Knowing your child means putting in the time to know how your child reacts in certain environments, what keeps him calm and on target, and what help he needs cooling down when he starts to get too worked up.   It means having put enough time and energy into the relationship with your child that he knows that you are available to help if needed, but that you also know what he is capable of and that you expect him to use those abilities before turning to you.

Watch Initially

Resist the urge to swoop in and take over the second your child is in a new situation or seems to be struggling.   Let your child wrestle with the new puzzle, or try to handle the disagreement with his brother.   See what he does.    Give him a couple of attempts to resolve the situation on his own before stepping in with any advice.   Watch his emotional temperature .   Know the line between frustration and futility.   If your child is just frustrated because he has made a few mistakes or missteps, that’s ok.   Let it go.   But if your child’s effort is becoming futile and he can’t figure out how to negotiate a turn with his friends after several tries or can’t figure out how to accomplish a task and looks like he is ready to give up, then you might offer some basic support.

Teach When Necessary

Sometime after your child is becoming frustrated, but before things become futile, offer your child a helpful suggestion.   Provide the least information you think your child will need to figure the rest out on his own.   Ask, “How could you say that more respectfully?” instead of telling him exactly what to say.   Say, “I see you’re holding that squiggly piece of the puzzle.   Is there another squiggly piece that might fit?   No?   Did you look in the left side of the pile?” instead of picking up the piece and saying, “Here it is.   Put them together like this.”   The point is, you want to ask questions that will give just enough hints without solving the problem for them.  This is where enmeshed parents make their fatal mistake.   They can’t leave anything to chance, and they don’t trust that their kid will “get it.”   They fear parenting failure so much that they need to resolve the tension more for themselves than for their child.   Sure, there will be times that your child just needs you to intervene and show them how something is done, but that should be the exception, not the rule.

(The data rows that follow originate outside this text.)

formula & symmetry & system & functional & result \\
\hline
MnZrSnO6 & P42nm & 300 K & ML-r2SCAN+U & median speed (heat carriers) 3.8 km/s \\
ordered Li2Cd0.5Zn0.5S2 & P-42m & - & ML-DFT (r2SCAN) & electron mass (along c) 0.3 m_e \\
Sr2RhGa & R3m & - & ML-r2SCAN+rVV10 & unscreened plasma energy of free electrons 3.8 eV \\
GaCrF6 & R-3 & - & ML-r2SCAN+U & vibrational free energy (50 K) 61 meV/atom \\
As3Ga2Sn4 & C2/m & - & ML-DFT (r2SCAN) & interband ε2 (2 eV) 25 \\
HfZnGa & P-6m2 & - & ML-DFT (r2SCAN) & reflectance (450 nm) 46 % \\
BaAu2BiP & Pmn21 & - & ML-r2SCAN+rVV10 & states at Fermi level 0.21 per eV per atom \\
CoBiF6 & R-3m & - & ML-r2SCAN+U & Curie Weiss temperature -46 K \\
Al2TaGa3 & P4/mmm & - & ML-DFT (r2SCAN) & unscreened plasma energy of free electrons 5.8 eV \\
CaZnTiO4 & I4mm & - & ML-DFT (r2SCAN) & strongest infrared line 189 cm-1 \\
HfNi9Zn2 & P4/mmm & - & ML-DFT (r2SCAN) & unscreened plasma energy of free electrons 3.5 eV \\
Na3Ca3GdMg2O9 & R-3c & 300 K & ML-DFT (r2SCAN) & four phonon percent of heat carrying phonons scattering 9 \\
LaCu2HgSbSe6 & P-1 & - & ML-r2SCAN+SOC & valence spin splitting 0.0 meV \\
Ag2P4Mg5 & P2/m & - & ML-DFT (r2SCAN) & formation energy with spin-orbit coupling -0.5 eV/atom \\
Gd3Zr3Zn19Cu6 & P4mm & - & ML-DFT (r2SCAN) & highest plasma frequency 4.1 eV \\
Cu5GeIn4 & Pmmm & - & ML-DFT (r2SCAN) & interband ε2 (5 eV) 5.3 \\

Back Off As Soon As Possible

Once your child has gotten just enough information to figure out what to do, praise him (“Nice work!   You did a great job figuring that out!”) and back off. In future situations, repeat the know-watch-teach-back off cycle.  None of this is to say that any child learns everything they need to learn having been prompted once.   Most kids need to do things over and over before a new habit becomes ingrained, but you can speed their learning, their sense of independence, and their healthy sense of self-confidence by providing the support they need to succeed in life, not by doing life’s homework for them.